With independence, Brazil ceased remitting official tribute to Portugal, but the large imperial ruling establishment meant a higher internal tax burden. The British, the new protectors of Brazil, took out their growing commercial profits. However, independence meant that the country could create its own banking system, print paper money, indulge in mild inflation and borrow on the international capital market.

There was an intermittent inflow of foreign capital from the 1820s onwards, mostly in the form of direct loans to the government or the proceeds from sales of Brazilian government bonds abroad. There were 17 foreign loans in the Imperial period. There was no default on this debt, and Brazil remained in good standing with its British bankers who supplied all the funds. There were changes in commercial policy which came with independence. Until 1808, Brazilian ports were open only to British or Portuguese ships, and mercantilist restrictions prevented production of manufactured items. These barriers were lifted in 1808, but the United Kingdom retained special extra–territorial rights and tariff preferences until 1827. The preferences were then abolished, but Brazil was obliged to limit tariffs to 15 per cent ad valorem until 1844. This was a serious fiscal constraint on a government with all the trappings of a monarchy to support, and without the political clout to impose land or income taxation. It encouraged the trend towards inflationary finance and a depreciating paper currency. In 1844, when Brazil regained its customs autonomy the general tariff level was raised to 30 per cent for manufactured goods, but duties on raw materials and machinery were lifted.

※ ※ ※

:: Exercise instructions ::
• A. List everything that, according to the text on Brazil's economy after independence, independence meant the country could do.
• B. Using the text on Brazil's economy after independence, answer these questions briefly.
(i) How many foreign loans were there in the Imperial period?
(ii) Until what year did the United Kingdom retain special extra-territorial rights and tariff preferences?
(iii) To what level was the general tariff on manufactured goods raised in 1844?

※ ※ ※

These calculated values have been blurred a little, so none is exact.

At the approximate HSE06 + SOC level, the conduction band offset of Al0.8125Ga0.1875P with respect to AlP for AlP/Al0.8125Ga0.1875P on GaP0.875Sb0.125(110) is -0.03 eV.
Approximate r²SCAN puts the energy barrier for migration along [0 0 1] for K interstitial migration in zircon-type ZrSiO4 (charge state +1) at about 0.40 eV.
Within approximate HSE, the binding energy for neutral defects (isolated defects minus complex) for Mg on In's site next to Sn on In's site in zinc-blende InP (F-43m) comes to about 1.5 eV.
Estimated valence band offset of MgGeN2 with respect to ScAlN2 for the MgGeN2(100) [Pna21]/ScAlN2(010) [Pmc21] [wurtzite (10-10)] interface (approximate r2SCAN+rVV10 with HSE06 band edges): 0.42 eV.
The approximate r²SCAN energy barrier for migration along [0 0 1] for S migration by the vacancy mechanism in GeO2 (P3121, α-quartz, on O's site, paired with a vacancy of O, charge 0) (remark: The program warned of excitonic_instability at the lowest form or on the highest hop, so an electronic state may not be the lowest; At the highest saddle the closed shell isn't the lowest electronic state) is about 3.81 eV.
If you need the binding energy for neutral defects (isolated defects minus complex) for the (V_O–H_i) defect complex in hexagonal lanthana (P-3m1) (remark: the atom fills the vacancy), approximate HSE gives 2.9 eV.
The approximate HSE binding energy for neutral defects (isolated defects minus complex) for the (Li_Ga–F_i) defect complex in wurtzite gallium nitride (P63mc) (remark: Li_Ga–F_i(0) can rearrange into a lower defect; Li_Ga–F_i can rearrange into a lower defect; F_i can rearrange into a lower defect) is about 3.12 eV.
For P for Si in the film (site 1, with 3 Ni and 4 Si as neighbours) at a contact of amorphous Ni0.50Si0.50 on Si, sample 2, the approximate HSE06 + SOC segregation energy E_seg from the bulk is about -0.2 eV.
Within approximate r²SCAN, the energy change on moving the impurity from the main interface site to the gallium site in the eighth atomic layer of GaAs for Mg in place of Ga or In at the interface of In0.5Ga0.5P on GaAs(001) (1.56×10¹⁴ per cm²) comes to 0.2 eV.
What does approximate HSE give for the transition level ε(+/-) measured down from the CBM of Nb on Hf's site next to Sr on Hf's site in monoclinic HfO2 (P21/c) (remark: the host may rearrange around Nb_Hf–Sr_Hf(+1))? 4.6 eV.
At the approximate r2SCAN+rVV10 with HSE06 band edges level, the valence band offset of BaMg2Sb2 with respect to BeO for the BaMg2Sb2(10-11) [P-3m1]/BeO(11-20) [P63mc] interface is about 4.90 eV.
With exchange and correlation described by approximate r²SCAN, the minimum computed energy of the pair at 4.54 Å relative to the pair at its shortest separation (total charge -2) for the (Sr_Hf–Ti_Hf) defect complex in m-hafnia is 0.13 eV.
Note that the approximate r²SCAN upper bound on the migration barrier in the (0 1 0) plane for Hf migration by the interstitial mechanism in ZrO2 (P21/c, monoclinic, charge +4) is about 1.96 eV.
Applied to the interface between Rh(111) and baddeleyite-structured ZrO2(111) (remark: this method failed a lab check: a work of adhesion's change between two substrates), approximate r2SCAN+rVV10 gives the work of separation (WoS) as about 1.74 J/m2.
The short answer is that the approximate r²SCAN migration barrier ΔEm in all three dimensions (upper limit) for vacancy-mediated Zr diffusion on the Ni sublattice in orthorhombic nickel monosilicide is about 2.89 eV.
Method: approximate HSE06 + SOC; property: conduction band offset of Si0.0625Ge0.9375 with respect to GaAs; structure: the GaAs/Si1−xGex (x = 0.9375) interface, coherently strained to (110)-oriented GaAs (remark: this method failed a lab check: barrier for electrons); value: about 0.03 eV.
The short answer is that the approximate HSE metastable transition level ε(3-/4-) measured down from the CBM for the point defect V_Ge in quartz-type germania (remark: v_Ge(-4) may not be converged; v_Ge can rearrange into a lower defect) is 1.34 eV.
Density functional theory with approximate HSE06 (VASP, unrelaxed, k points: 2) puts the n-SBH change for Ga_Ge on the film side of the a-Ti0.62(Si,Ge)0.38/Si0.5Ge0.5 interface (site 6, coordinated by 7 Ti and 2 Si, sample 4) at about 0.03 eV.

※ ※ ※

:: Response list ::
• A.
- Create its own banking system
- Print paper money
- Indulge in mild inflation
- Borrow on the international capital market

• B.
(i) 17
(ii) 1827
(iii) 30 per cent